Hay bales are my lily pads. I watch the light on them when I run: the angle, the strength, the warmth. Depending on the time of day, the season of year, the color of the sky, the life on the ground, the hay bales look different every day.
Growing up, I made the drive from Savannah to Athens a thousand times with my family. I always loved to see the hay bales in the fields, dotting the hills as if dropped with parachutes from the sky. Plopped wherever the bale happened to have enough hay and the baler strapped it up and abandoned it. There was no order. No pattern to the bales on the hills, but the bales themselves are so tidy. This appealed to me then and it appeals to me now, the tidiness of a bale of hay. Something that swayed in the wind and covered the earth and that I’d never be able to order myself if I were to reap and bundle it – not without wrestling and swearing and scratching blood on my arms – all of this wildness was now bound in a tight, neat package that looked like a tater tot.
It wasn’t until I was an adult and started taking my runs through the fields around here that I started looking at hay bales up close. The swirl of the straw around the core of the bale, the streaks of stalks like highlights in blonde hair. When the sky is blue, and the land is stubbled, and the hay bale lazes in the right slant of light, it shines like gold.
Do they leave the bales as is and just let cows munch on them? No, that can’t be right – they have that green plastic wrap around them. That’s a new thing. They used to be bound with two or three narrow white bands of plastic or twine. Now they are bound by webbing. Someone must collect the bales at some point. No one has collected mine yet, though.
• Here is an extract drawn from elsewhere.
Calculated properties

According to HSE06, a neutral O vacancy (site 1 of 10) in TaNbV2O10 (P1) (28-atom cell, from the pure elements) has a defect formation enthalpy ΔH<sub>f</sub> of 0.71 eV. According to LAK, a neutral Si-on-Se antisite (4-fold site) in ZrTiSi2Se2 (P4mm) (24-atom cell, from the pure elements) (remark: doubtful: it includes the strain energy of another functional's geometry) has a defect formation enthalpy ΔH<sub>f</sub> of 2.14 eV. At the HSE06 level, neutral Na<sub>Sn</sub> (3-fold site) in Sn<sub>2</sub>NaKCl<sub>6</sub> (R3) (vs. pure elements, 30 atoms/cell) (remark: doubtful: it includes the strain energy of another functional's geometry) shows a defect formation enthalpy ΔH<sub>f</sub> of -1.23 eV. At the LDA level, neutral V<sub>In</sub> (site 1 of 5) in Sn<sub>3</sub>GaIn<sub>12</sub> (P4/mmm) (vs. pure elements, 32 atoms/cell) (remark: doubtful: it includes the strain energy of another functional's geometry) shows a defect formation enthalpy ΔH<sub>f</sub> of 0.48 eV. At the MACE-MPA-0 (machine-learned potential) level, a neutral O vacancy (next to 1 Zn) in Na2CaZn2O4 (C2/m) (27-atom cell, from the pure elements) shows a defect formation enthalpy ΔH<sub>f</sub> of 4.49 eV. At the r²SCAN level, neutral V<sub>Ge</sub> (site 1 of 6) in ordered Sn<sub>0.5</sub>Ge<sub>0.5</sub> (P3m1) (36-atom host supercell, Ge-rich regime) (remark: doubtful: it includes the strain energy of another functional's geometry) shows a defect formation enthalpy ΔH<sub>f</sub> of 1.81 eV. According to HSE06, a neutral Sc-on-Al antisite in YSc2Al (P4/mmm) (32-atom cell, from the pure elements) (remark: doubtful: it includes the strain energy of another functional's geometry) has a defect formation enthalpy ΔH<sub>f</sub> of 1.59 eV. At the PET-OMAD-S (machine-learned potential) level, neutral Ru<sub>Zn</sub> in Sn<sub>4</sub>ZnRu (I4/mcm) (vs. pure elements, 24 atoms/cell) shows a defect formation enthalpy ΔH<sub>f</sub> of 0.13 eV. According to PBEsol, a neutral C vacancy (next to 6 Ti) in HfTi3C2 (P-3m1) (36-atom cell, from the pure elements) has a defect formation enthalpy ΔH<sub>f</sub> of 2.76 eV. According to mBEEF, a neutral Se interstitial in Ba2ZnSe3 (Pnma) (48-atom cell, from the pure elements) (remark: doubtful: it includes the strain energy of another functional's geometry) has a defect formation enthalpy ΔH<sub>f</sub> of 1.52 eV. At the r²SCAN level, a neutral N interstitial in HfTi5V2N4 (Pm) (36-atom cell, from the pure elements) shows a defect formation enthalpy ΔH<sub>f</sub> of -2.76 eV. According to AM05, neutral V<sub>Ru</sub> (4-fold site) in Ru<sub>6</sub>ZrP<sub>4</sub> (P-6m2) (vs. pure elements, 33 atoms/cell) (remark: doubtful: it includes the strain energy of another functional's geometry) has a defect formation enthalpy ΔH<sub>f</sub> of 1.82 eV. According to optPBE-vdW, neutral V<sub>Ga</sub> (7-fold site) in Ga<sub>4</sub>CoBa (Pmma) (vs. pure elements, 24 atoms/cell) (remark: doubtful: it includes the strain energy of another functional's geometry) has a defect formation enthalpy ΔH<sub>f</sub> of 1.20 eV. At the vdW-DF-cx level, a neutral Ga-on-In antisite (site 4 of 5) in In5GaSe6 (P3m1) (36-atom cell, from the pure elements) (remark: doubtful: it includes the strain energy of another functional's geometry) shows a defect formation enthalpy ΔH<sub>f</sub> of -0.13 eV. According to HSE06, neutral Ge<sub>i</sub> in ordered Sn<sub>0.375</sub>Ge<sub>0.25</sub>Si<sub>0.375</sub> (P3m1) (vs. pure elements, 32 atoms/cell) (remark: doubtful: it includes the strain energy of another functional's geometry) has a defect formation enthalpy ΔH<sub>f</sub> of 3.19 eV. At the MACE-MPA-0 (machine-learned potential) level, a neutral Ti vacancy (site 2 of 2) in Ti6GaSi (P-6m2) (24-atom cell, from the pure elements) shows a defect formation enthalpy ΔH<sub>f</sub> of 1.60 eV. According to PBEsol, neutral V<sub>Pt</sub> (site 2 of 4) in GaPt<sub>7</sub>Ca<sub>2</sub>Si<sub>3</sub> (I-4m2) (vs. pure elements, 26 atoms/cell) has a defect formation enthalpy ΔH<sub>f</sub> of 2.40 eV. According to r²SCAN+D3(BJ)-ATM, neutral V<sub>La</sub> in RuLaNAs (P4/nmm) (vs. pure elements, 32 atoms/cell) has a defect formation enthalpy ΔH<sub>f</sub> of 4.72 eV. At the r²SCAN level, a neutral Sr vacancy in Sr2Pd4Ge3Si (P-4m2) (30-atom cell, from the pure elements) shows a defect formation enthalpy ΔH<sub>f</sub> of 3.79 eV. According to SevenNet-0 (machine-learned potential), neutral Mg<sub>i</sub> in Mg<sub>2</sub>CaAsSb (P3m1) (vs. pure elements, 45 atoms/cell) has a defect formation enthalpy ΔH<sub>f</sub> of 0.69 eV. At the r²SCAN level, neutral V<sub>N</sub> (site 1 of 3) in NbLaSr<sub>2</sub>N<sub>4</sub> (Pmn2<sub>1</sub>) (vs. pure elements, 32 atoms/cell) shows a defect formation enthalpy ΔH<sub>f</sub> of 3.57 eV. According to rev-vdW-DF2, neutral V<sub>As</sub> (next to 2 As and 1 Pd) in Pd<sub>2</sub>Ca<sub>3</sub>As<sub>4</sub> (C2/m) (vs. pure elements, 36 atoms/cell) (remark: doubtful: it includes the strain energy of another functional's geometry) has a defect formation enthalpy ΔH<sub>f</sub> of 0.84 eV. At the PBEsol level, a neutral S vacancy (next to 3 Hg and 1 Mg) in MgHg3Zn2S6 (Cm) (36-atom cell, from the pure elements) shows a defect formation enthalpy ΔH<sub>f</sub> of 1.55 eV. At the HSE06 level, neutral V<sub>Sb</sub> (site 2 of 3) in BiSn<sub>2</sub>Sb<sub>3</sub>Te<sub>8</sub> (Cm) (vs. pure elements, 42 atoms/cell) (remark: doubtful: it includes the strain energy of another functional's geometry) shows a defect formation enthalpy ΔH<sub>f</sub> of 1.38 eV. At the r²SCAN level, neutral V<sub>S</sub> (next to 3 In and 1 Sn) in In<sub>4</sub>SnMnS<sub>8</sub> (R3m) (vs. pure elements, 28 atoms/cell) (remark: not the ground state; doubtful) shows a defect formation enthalpy ΔH<sub>f</sub> of 2.00 eV. According to PET-OMAD-S (machine-learned potential), a neutral Nb-on-P antisite (site 2 of 5) in Ta3Nb3AsP5 (P1) (48-atom cell, from the pure elements) has a defect formation enthalpy ΔH<sub>f</sub> of 4.51 eV. At the PET-OMAD-S (machine-learned potential) level, neutral V<sub>Se</sub> (site 5 of 6) in TlYP<sub>2</sub>Se<sub>6</sub> (P2<sub>1</sub>) (vs. pure elements, 40 atoms/cell) shows a defect formation enthalpy ΔH<sub>f</sub> of 1.22 eV. At the BEEF-vdW level, neutral Ti<sub>Au</sub> in AuTi<sub>3</sub>N<sub>2</sub> (P6<sub>3</sub>/mmc) (vs. pure elements, 48 atoms/cell) (remark: doubtful: it includes the strain energy of another functional's geometry) shows a defect formation enthalpy ΔH<sub>f</sub> of 0.16 eV. According to PET-OMAD-S (machine-learned potential), neutral H<sub>i</sub> in PdYAs<sub>2</sub> (C2/m) (vs. pure elements, 32 atoms/cell) has a defect formation enthalpy ΔH<sub>f</sub> of 0.41 eV. According to TM, neutral V<sub>Nb</sub> in Rh<sub>6</sub>NbZr (P6<sub>3</sub>/mmc) (vs. pure elements, 48 atoms/cell) (remark: doubtful: it includes the strain energy of another functional's geometry) has a defect formation enthalpy ΔH<sub>f</sub> of 5.65 eV. At the PBEsol level, a neutral Zn interstitial in La2PtZn3Ga4 (P-4m2) (30-atom cell, from the pure elements) shows a defect formation enthalpy ΔH<sub>f</sub> of 1.63 eV. At the rVV10 level, a neutral Se vacancy (site 5 of 6) in TaMo3Se6Te2 (P1) (24-atom cell, from the pure elements) shows a defect formation enthalpy ΔH<sub>f</sub> of 2.54 eV.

I wanted to watch the hay at sunrise today, but I was too early. The sun did not rise over the mountains and shine on the bales before I needed to get home to pack lunches. I tried. I ran back and forth, watching the morning sun light the hilltops to the west. But the bales were in valleys and I could not wait any longer. All my bales are golden. I want to see them glow pink.
For the month of April, I will be publishing a 10-minute free write each day, initiated by a prompt from my prompt box. Minimal editing. No story. Just thoughts spilling onto the page. Trying to get back into the writing habit.